Affiliates of CIM Group, L.P. that operate and manage the Company and beneficially owned approximately 19.9% of the issued and outstanding shares of Common Stock as of May 7, 2021 have indicated to us that they will exercise in full the subscription rights they receive in the rights offering and intend to over-subscribe for additional shares of Common Stock.
Exercising holders will be required to pay the subscription price in full for all shares of Common Stock sought to be acquired in the rights offering (including in respect of any shares sought to be over subscribed for) at the time of submission of their exercise notice. Holders that hold their shares of Common Stock as of the record date through a broker, dealer, bank, trustee, TASE member or other nominee should be aware that such nominee is likely to establish a deadline by which the nominee must receive instructions for the exercise of subscription rights, together with the required subscription payment, that is prior to the Expiration Date. Following the Expiration Date, the Company will publicly announce the results of the rights offering (including the number of shares of Common Stock to be issued in connection with the over subscription privilege). Shares of Common Stock subscribed for and allocated to exercising stockholders are expected to be issued within six business days following the Expiration Date. Any holder that subscribes and pays for a greater number of shares of Common Stock than are allocated to such holder in the rights offering will be refunded the amount of overpayment, without interest or deduction, as soon as practicable after the Expiration Date.

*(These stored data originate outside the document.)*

Calculated properties

At the r2SCAN level, La9In4 (I4/m) shows a volume per atom of 34.1 A^3/atom.

At the r2SCAN level, La2Pd4GaGe3 (P4mm, No. 99) shows a volume per atom of 19.5 A^3/atom.

According to r2SCAN, La3Pd4Ge4 (Immm, No. 71) has a volume per atom of 21.4 A^3/atom.

At the r2SCAN level, Dy2MgTiO6 (P2_1/c, No. 14) shows a volume per atom of 11.2 A^3/atom.

According to r2SCAN, Li2CN2 (I4/mmm) has a volume per atom of 11.6 A^3/atom. Experimentally, it has a volume of 11.78 Å³/atom (diffraction).

At the r2SCAN level, Ba3NiIr2O9 (P6_3/mmc, No. 194) shows a volume per atom of 13.6 A^3/atom.

At the r2SCAN+rVV10 level, LuNi4B (P6/mmm, No. 191) shows a volume per atom of 11.7 A^3/atom.

According to r2SCAN+rVV10, LaSc2Te4 (Pnma, No. 62) has a volume per atom of 29.7 A^3/atom.

At the HSEsol level, Zn2GaPN4 (I-4, No. 82) shows a volume per atom of 10.4 A^3/atom.

According to r2SCAN+D4, Li4OBr2 (I4/mmm, No. 139) has a volume per atom of 14.8 A^3/atom.

At the r2SCAN level, Hf2MoHg (P4/mmm, No. 123) shows a volume per atom of 19.6 A^3/atom.

According to r2SCAN+rVV10, TlIn2I3 (Cmcm, No. 63) has a volume per atom of 36.8 A^3/atom.

At the r2SCAN+rVV10 level, NiAs-type NbS shows a volume per atom of 15.5 A^3/atom. Experiment gives it a volume of 15.42 Å³/atom (diffraction).

At the r2SCAN level, ErMoB3 (P2_1/m, No. 11) shows a volume per atom of 11.3 A^3/atom. Experiment gives it a volume of 11.31 Å³/atom (diffraction).

At the r2SCAN level, Zr2TiAl3 (P6_3/mmc, No. 194) shows a volume per atom of 18.4 A^3/atom.

According to r2SCAN+rVV10, Cs2InCl5 (P4/mmm) has a volume per atom of 34.4 A^3/atom.

According to r2SCAN, TiFe5 (Cmmm, No. 65) has a volume per atom of 12.2 A^3/atom.

At the r2SCAN+rVV10 level, Pb4SnTeS4 (R3m, No. 160) shows a volume per atom of 27.2 A^3/atom.

At the r2SCAN+rVV10 level, Pb3TeO6 (C2/c) shows a volume per atom of 15.2 A^3/atom.

According to r2SCAN+rVV10, BaZn2Sb2 (Pnma, No. 62) has a volume per atom of 27.4 A^3/atom.

According to r2SCAN, ZrTi2S (Cmcm) has a volume per atom of 16.4 A^3/atom.

At the r2SCAN level, Ga2SiO4 (P6_3, No. 173) (non-spin-polarized) shows a volume per atom of 14.8 A^3/atom.

According to r2SCAN, BaAuAs (P6_3/mmc, No. 194) has a volume per atom of 27.6 A^3/atom.

According to HSE06, Cd3ZnS4 (Pmn21) has a volume per atom of 24.0 A^3/atom.

At the r2SCAN level, ordered Ba1.75Ca0.25MnFeO6 (R3m, No. 160) shows a volume per atom of 11.9 A^3/atom.

At the PBEsol level, Zr2V2C3 (C2/m, No. 12) shows a volume per atom of 12.2 A^3/atom.

According to r2SCAN+rVV10, PrIrI (P-3m1, No. 164) has a volume per atom of 31.2 A^3/atom.

According to r2SCAN, Sr3LaAl3TaO12 (Amm2, No. 38) has a volume per atom of 11.5 A^3/atom.

At the r2SCAN+rVV10 level, HfGeSe (P4/nmm) shows a volume per atom of 18.6 A^3/atom. When HfGeSe (P4/nmm) is measured, the volume is 18.61 Å³/atom (diffraction).

At the HSE06 level, Ba(SCN)2 (C2/c, No. 15) shows a volume per atom of 22.5 A^3/atom. Experimentally, it has a volume of 21.29 Å³/atom (diffraction).

At the r2SCAN level, Cu64O (F-43m, No. 216) (non-spin-polarized) shows a volume per atom of 11.5 A^3/atom.

According to HSE06, AgCuHgSiSe4 (I-4, No. 82) has a volume per atom of 24.3 A^3/atom.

The Company has retained B. Riley Securities, Inc. to act as a U.S. dealer manager and Poalim I.B.I. – Underwriting and Issuing Ltd. to act as an Israeli dealer manager in connection with the rights offering.

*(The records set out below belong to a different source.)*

Computed values

compound & space group & system & functional & remark & phonon cutoff energy [meV] \\
\hline
Y$_2$NiRu$_3$ & R$\bar{3}$m & - & r²SCAN & - & 32 \\
ferroelectric LiNbO$_3$ & R3c & holes & PBEsol on HSE06 bands with spin–orbit coupling & The power factor isn't converged with the carriers' mesh of wavevectors; At their thermal speed the carriers would travel less than 0.5 nm between collisions, so transport in bands, which the calculation assumes, doesn't hold & 110 \\
ZrW2 & Fd-3m & - & PBEsol with spin–orbit coupling & - & 33 \\
L12 TaIr$_3$ & - & - & PBEsol with spin–orbit coupling & - & 27 \\
L21 Ni$_2$HfSn & - & - & PBEsol with spin–orbit coupling & - & 24 \\
HfNb$_{15}$ & Pm$\bar{3}$m & - & r²SCAN & - & 26 \\
Ta$_4$NbRh & Cmmm & - & PBEsol with spin–orbit coupling & - & 30 \\
NaPt$_3$B & P6/mmm & - & PBEsol with spin–orbit coupling & - & 78 \\
YCo$_2$Si$_2$ & I4/mmm & - & r²SCAN & - & 50 \\
Ru2B3 & P63/mmc & - & r²SCAN & - & 94 \\
NiRu3Al4 & Pmmm & - & r²SCAN & - & 51 \\
HfCuGe & I4/mmm & - & r²SCAN & - & 31 \\
La$_3$Se$_4$ & I$\bar{4}$3d & - & r²SCAN & - & 21 \\
NiPd$_2$Zn$_3$ & P4/mmm & - & r²SCAN & - & 30 \\
BaMg$_2$GaSi & I4mm & - & r²SCAN & - & 35 \\
MgZn2-type ZrRe$_2$ & - & - & r²SCAN & - & 30 \\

Computed values

| formula | symmetry | system | theory | remark | isotropic part of the ¹¹⁵In hyperfine interaction [MHz] | anisotropic ¹¹⁵In hyperfine interaction constant b (A∥ = a + 2b) [MHz] |
|---|---|---|---|---|---|---|
| InGaZnO4 | P2/m | vacancy of In, Ga and Zn ordered in rows, charge -2, spin 1/2, on the In site with 6 O at a mean 2.19 Å, about Cs symmetry, nucleus: In with 6 O at 2.13 to 2.23 Å, 5.07 Å from the atom with the most spin, mean of 2 alike | DD-PBE0 on HSE06 geometries | the isotropic part lacks core polarization | -6.11 | 0.24 |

1. ordered SiAs0.5P0.5, free-standing 2D crystal: DFT-PBE lattice constant a 3.613 Å, cell parameter along the b axis 21.01 Å, mean nearest-neighbor separation 2.317 Å, vertical distance between the top and bottom atoms 4.771 Å, shortest P nearest-neighbour distance 2.274 Å, first-shell P bond distance (max.) 2.310 Å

The rights offering will be made pursuant to the Company’s Registration Statement on Form S-3 (File No. 333-233255) that was previously filed with the Securities and Exchange Commission (the “SEC”) and became effective on November 27, 2019. The rights offering will only be made by means of a prospectus. The Company is filing with the SEC in respect of the rights offering a preliminary prospectus supplement and the accompanying base prospectus, which will be available on the SEC’s web site. The Company may decide at any time prior to the filing of the final prospectus supplement in respect of the rights offering (which is expected to be one business day prior to the record date) not to proceed with the rights offering, in which case no subscription rights will be distributed to holders of Common Stock.
About CIM Commercial
CIM Commercial is a real estate investment trust that primarily acquires, owns, and operates Class A and creative office assets in vibrant and improving metropolitan communities throughout the United States. Its properties are primarily located in Los Angeles and the San Francisco Bay Area. CIM Commercial is operated by affiliates of CIM Group, L.P., a vertically-integrated owner and operator of real assets with multi-disciplinary expertise and in-house research, acquisition, credit analysis, development, finance, leasing, and onsite property management capabilities (www.cimcommercial.com).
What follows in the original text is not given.